### [Work required]
Using the piece on circles in the classroom, answer these:
(a) What key reason does it give for circles working?
(b) What should a circle do if it is about content (learning)?
(c) How long is the writer's record for a whole-class check-in circle?

### [Text shown]
****************
Getting everyone together in a circle is sometimes seen as the domain of the early childhood educator – but not for much longer. I see businesses running board meetings in circles. I see sporting coaches gathering their teams in circles at half time in preference to the usual clump. I see bands huddled in tight circles for a pep talk before bursting onto stage for a performance. What is making circles so universally popular?
We might like to think that the circle has some kind of magical property, but it really doesn’t. The key reason that circles work is rather bland and obvious – it’s because there are no powerful positions. In a circle, no one position is more important, more unique or more special than another. A circle, as it turns out, is a truly inclusive and accountable shape.
“The principles always work if you work the principles.”
– Jack Canfield
If using the dynamics of a circle to reduce power plays, to address bullying effectively and to drive up student engagement appeals to you, there are five principles worth keeping in mind. Commitment to these principles can help you to view circle work as highly valuable and to ensure that you shift from internal self-talk like “I don’t really have time for one of those circle today” to “I really don’t think I could teach this effectively without a few great circles.”
- Circles must serve your learning program.
The deployment of any circle activity should be directly connectable to an improvement in your students’ ability to learn deeply and effectively beyond the time the circle is running. If the circle is about emotions (check-in) then that should park or address concerns so that thinking is easier. If its focus is behavioural (preparation) it should reinforce learning behaviours. If it’s about content (learning) then it should prime students for knowledge absorption and application.
- Engagement is everything.
Students who are in a circle should be engaged for as large a percentage of time as possible. That is, they are speaking, listening, speaking or doing. Resist going all the way around the circle in preference for “turn and talk”. Not all communication needs to be heard by the teacher or the whole class.
- Less is more.
Set yourself a personal best for the fastest circle that you can run, and then try to beat it. While I allocated 15 minutes on a Monday morning for a check-in circle my average circle length would have been around 3 minutes – meaning I found an extra 12 minutes for maths. My record for a whole-class check-in circle is 40 seconds.
- Position, position, position.
****************
### [The data]
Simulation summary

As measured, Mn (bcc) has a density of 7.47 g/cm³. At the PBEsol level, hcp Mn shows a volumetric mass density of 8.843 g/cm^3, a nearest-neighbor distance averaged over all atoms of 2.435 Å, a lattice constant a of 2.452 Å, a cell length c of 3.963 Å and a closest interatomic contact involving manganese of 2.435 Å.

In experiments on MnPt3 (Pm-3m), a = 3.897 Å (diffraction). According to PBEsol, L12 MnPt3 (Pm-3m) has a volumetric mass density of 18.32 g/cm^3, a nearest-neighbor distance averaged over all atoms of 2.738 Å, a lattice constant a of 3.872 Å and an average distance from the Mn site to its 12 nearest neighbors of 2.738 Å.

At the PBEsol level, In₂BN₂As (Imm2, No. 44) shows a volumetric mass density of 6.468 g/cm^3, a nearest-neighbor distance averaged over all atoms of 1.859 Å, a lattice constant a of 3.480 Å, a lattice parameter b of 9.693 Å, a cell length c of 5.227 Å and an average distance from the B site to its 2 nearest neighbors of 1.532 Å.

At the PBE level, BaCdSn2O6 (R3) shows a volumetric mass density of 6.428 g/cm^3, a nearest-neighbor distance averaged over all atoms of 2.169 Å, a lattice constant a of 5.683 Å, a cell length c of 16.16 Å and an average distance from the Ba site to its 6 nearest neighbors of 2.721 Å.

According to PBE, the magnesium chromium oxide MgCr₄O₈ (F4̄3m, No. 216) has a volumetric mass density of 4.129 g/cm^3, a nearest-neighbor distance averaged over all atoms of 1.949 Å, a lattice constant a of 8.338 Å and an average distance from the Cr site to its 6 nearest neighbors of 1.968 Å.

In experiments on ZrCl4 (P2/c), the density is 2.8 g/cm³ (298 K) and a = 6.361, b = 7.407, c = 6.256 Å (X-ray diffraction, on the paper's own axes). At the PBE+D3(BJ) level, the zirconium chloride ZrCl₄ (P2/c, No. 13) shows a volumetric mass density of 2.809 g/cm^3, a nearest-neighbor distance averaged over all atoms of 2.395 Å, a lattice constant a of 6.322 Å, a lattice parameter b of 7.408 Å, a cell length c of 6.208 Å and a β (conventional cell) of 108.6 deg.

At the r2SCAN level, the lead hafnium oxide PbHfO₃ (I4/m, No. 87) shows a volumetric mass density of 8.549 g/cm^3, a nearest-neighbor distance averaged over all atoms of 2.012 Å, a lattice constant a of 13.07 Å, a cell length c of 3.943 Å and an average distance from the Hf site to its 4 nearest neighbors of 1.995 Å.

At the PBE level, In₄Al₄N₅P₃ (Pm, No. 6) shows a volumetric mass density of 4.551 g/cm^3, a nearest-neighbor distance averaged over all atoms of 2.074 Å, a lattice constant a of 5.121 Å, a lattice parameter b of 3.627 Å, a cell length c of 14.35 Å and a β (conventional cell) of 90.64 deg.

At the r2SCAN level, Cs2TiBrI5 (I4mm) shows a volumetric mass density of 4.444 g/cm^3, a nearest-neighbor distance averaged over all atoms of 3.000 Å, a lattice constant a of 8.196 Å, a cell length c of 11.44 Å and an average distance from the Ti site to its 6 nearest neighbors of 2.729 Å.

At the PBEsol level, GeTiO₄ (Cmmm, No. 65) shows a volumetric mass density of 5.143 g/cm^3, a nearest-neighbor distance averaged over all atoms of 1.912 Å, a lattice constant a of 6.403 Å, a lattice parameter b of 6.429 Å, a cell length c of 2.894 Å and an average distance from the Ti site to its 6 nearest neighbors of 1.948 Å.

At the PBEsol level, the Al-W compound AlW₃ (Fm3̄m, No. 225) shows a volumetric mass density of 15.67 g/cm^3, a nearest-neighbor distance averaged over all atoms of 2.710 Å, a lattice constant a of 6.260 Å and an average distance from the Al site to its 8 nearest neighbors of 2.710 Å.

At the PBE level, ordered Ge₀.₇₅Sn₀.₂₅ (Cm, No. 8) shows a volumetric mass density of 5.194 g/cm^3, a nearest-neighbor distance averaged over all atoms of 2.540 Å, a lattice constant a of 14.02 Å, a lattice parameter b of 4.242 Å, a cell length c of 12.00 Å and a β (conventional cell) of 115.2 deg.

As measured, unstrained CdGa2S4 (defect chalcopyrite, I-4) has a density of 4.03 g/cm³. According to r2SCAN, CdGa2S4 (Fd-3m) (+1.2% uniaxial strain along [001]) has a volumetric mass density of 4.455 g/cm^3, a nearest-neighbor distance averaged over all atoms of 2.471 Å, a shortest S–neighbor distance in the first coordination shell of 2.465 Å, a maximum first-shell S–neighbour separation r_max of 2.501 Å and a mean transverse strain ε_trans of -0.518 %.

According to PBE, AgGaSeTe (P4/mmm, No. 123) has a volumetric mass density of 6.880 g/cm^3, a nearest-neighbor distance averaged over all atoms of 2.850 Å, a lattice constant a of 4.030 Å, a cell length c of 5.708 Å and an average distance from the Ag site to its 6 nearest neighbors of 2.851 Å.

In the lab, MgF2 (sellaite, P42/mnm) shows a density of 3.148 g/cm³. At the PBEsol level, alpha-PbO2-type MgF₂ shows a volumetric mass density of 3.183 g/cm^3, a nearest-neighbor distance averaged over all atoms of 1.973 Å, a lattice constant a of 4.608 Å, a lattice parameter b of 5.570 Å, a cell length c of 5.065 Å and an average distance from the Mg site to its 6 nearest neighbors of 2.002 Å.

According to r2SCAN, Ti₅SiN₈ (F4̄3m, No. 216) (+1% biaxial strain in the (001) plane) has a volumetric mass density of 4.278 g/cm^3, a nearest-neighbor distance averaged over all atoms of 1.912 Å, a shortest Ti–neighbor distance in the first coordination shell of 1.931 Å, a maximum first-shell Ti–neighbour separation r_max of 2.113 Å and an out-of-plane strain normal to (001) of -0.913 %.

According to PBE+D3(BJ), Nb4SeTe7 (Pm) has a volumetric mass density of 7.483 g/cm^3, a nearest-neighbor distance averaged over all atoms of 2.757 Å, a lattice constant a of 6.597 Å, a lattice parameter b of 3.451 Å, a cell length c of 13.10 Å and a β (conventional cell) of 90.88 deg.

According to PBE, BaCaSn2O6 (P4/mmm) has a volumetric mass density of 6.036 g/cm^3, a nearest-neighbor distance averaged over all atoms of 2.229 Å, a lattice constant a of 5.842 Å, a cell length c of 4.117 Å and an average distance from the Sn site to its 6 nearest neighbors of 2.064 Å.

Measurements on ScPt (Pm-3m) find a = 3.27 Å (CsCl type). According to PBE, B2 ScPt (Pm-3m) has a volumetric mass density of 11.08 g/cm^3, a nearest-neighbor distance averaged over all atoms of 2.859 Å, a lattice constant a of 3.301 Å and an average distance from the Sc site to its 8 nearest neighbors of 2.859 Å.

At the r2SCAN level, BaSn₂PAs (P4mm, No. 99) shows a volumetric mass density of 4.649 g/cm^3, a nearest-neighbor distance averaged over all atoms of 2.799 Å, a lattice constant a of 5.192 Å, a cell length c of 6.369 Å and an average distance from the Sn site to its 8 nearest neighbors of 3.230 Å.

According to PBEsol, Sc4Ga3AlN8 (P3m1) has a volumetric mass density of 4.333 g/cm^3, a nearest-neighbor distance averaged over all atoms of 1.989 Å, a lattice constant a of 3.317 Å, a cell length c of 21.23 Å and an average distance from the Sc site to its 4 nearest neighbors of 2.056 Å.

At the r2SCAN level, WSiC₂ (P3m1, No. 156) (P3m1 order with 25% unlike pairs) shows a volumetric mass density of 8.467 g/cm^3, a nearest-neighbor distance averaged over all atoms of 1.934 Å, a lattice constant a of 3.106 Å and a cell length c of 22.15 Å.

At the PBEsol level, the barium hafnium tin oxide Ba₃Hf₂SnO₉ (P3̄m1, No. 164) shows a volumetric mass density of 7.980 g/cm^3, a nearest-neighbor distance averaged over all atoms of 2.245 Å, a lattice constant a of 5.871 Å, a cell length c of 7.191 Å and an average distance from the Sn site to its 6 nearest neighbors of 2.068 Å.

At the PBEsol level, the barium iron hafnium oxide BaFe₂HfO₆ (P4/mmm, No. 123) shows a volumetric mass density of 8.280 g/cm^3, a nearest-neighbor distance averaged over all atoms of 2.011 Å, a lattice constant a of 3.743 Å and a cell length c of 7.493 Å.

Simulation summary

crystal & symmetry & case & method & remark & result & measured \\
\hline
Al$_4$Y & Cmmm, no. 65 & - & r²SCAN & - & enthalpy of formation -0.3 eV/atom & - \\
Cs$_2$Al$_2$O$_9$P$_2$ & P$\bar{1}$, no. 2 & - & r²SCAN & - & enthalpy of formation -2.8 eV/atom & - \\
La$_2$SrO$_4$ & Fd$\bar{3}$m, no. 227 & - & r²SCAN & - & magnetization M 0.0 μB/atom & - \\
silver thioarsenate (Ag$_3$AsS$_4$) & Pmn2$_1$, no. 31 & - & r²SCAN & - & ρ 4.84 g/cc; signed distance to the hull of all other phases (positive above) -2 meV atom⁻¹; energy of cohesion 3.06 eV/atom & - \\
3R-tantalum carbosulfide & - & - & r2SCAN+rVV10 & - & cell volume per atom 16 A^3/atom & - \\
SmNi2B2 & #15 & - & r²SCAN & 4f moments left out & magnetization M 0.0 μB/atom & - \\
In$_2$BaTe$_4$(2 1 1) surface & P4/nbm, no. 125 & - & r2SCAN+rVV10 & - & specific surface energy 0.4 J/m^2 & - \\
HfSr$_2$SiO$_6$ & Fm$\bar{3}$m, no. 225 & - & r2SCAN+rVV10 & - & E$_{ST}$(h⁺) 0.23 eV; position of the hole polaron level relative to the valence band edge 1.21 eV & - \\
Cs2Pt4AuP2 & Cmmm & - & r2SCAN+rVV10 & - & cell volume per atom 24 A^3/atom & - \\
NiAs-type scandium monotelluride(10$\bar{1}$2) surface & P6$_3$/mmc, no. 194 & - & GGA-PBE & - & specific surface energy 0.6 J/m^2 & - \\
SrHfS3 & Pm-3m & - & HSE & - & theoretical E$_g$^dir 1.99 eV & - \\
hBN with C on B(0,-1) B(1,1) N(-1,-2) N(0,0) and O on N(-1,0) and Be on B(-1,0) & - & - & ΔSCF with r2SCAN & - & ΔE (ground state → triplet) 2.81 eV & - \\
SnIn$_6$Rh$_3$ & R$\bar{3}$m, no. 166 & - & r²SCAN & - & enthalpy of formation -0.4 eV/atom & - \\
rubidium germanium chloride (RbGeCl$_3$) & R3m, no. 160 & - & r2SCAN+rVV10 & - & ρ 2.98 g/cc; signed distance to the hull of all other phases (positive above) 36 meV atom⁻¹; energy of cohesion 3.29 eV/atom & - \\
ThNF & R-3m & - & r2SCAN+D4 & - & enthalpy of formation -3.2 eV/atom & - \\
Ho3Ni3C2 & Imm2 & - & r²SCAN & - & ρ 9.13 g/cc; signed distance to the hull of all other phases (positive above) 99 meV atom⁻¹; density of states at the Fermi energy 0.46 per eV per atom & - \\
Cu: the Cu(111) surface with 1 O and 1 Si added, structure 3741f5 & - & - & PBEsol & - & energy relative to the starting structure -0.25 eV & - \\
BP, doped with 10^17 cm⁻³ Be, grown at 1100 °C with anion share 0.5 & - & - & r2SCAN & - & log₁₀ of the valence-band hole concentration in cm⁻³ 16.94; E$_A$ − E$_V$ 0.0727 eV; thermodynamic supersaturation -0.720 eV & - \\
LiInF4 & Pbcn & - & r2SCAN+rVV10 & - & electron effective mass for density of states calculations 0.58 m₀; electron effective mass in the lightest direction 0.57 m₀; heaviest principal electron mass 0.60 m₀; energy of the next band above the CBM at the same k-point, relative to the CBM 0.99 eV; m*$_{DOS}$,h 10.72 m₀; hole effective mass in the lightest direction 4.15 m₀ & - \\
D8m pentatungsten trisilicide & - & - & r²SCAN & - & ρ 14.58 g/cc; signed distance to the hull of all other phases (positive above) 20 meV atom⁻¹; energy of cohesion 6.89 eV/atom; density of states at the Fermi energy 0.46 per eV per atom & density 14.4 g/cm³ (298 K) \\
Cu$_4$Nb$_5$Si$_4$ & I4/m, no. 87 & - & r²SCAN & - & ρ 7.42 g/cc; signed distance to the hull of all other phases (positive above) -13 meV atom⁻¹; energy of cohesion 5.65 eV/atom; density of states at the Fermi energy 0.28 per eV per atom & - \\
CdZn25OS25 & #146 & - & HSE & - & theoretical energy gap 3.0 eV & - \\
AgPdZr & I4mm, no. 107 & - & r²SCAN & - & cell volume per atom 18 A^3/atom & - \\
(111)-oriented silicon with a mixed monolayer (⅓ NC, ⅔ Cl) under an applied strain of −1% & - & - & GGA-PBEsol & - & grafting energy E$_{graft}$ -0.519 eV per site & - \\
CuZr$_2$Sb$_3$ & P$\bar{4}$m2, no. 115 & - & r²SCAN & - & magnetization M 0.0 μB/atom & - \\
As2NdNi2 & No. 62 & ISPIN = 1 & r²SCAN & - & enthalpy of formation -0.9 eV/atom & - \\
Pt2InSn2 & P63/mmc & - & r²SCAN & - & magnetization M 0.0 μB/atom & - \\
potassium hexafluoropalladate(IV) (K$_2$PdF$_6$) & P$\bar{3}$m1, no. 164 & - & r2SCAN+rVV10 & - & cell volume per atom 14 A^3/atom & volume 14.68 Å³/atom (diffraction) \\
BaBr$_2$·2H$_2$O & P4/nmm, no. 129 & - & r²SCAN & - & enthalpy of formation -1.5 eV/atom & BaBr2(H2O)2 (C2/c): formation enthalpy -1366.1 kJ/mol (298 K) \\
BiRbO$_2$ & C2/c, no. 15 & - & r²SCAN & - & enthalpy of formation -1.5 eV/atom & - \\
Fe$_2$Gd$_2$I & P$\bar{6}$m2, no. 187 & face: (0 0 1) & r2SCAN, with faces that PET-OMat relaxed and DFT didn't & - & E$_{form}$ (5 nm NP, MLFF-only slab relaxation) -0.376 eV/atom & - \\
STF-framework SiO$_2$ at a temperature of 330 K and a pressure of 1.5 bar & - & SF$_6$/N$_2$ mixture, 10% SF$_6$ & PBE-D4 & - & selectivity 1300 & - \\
****************
### [Reply]
(a) There are no powerful positions in a circle.
(b) It should prime students for knowledge absorption and application.
(c) 40 seconds.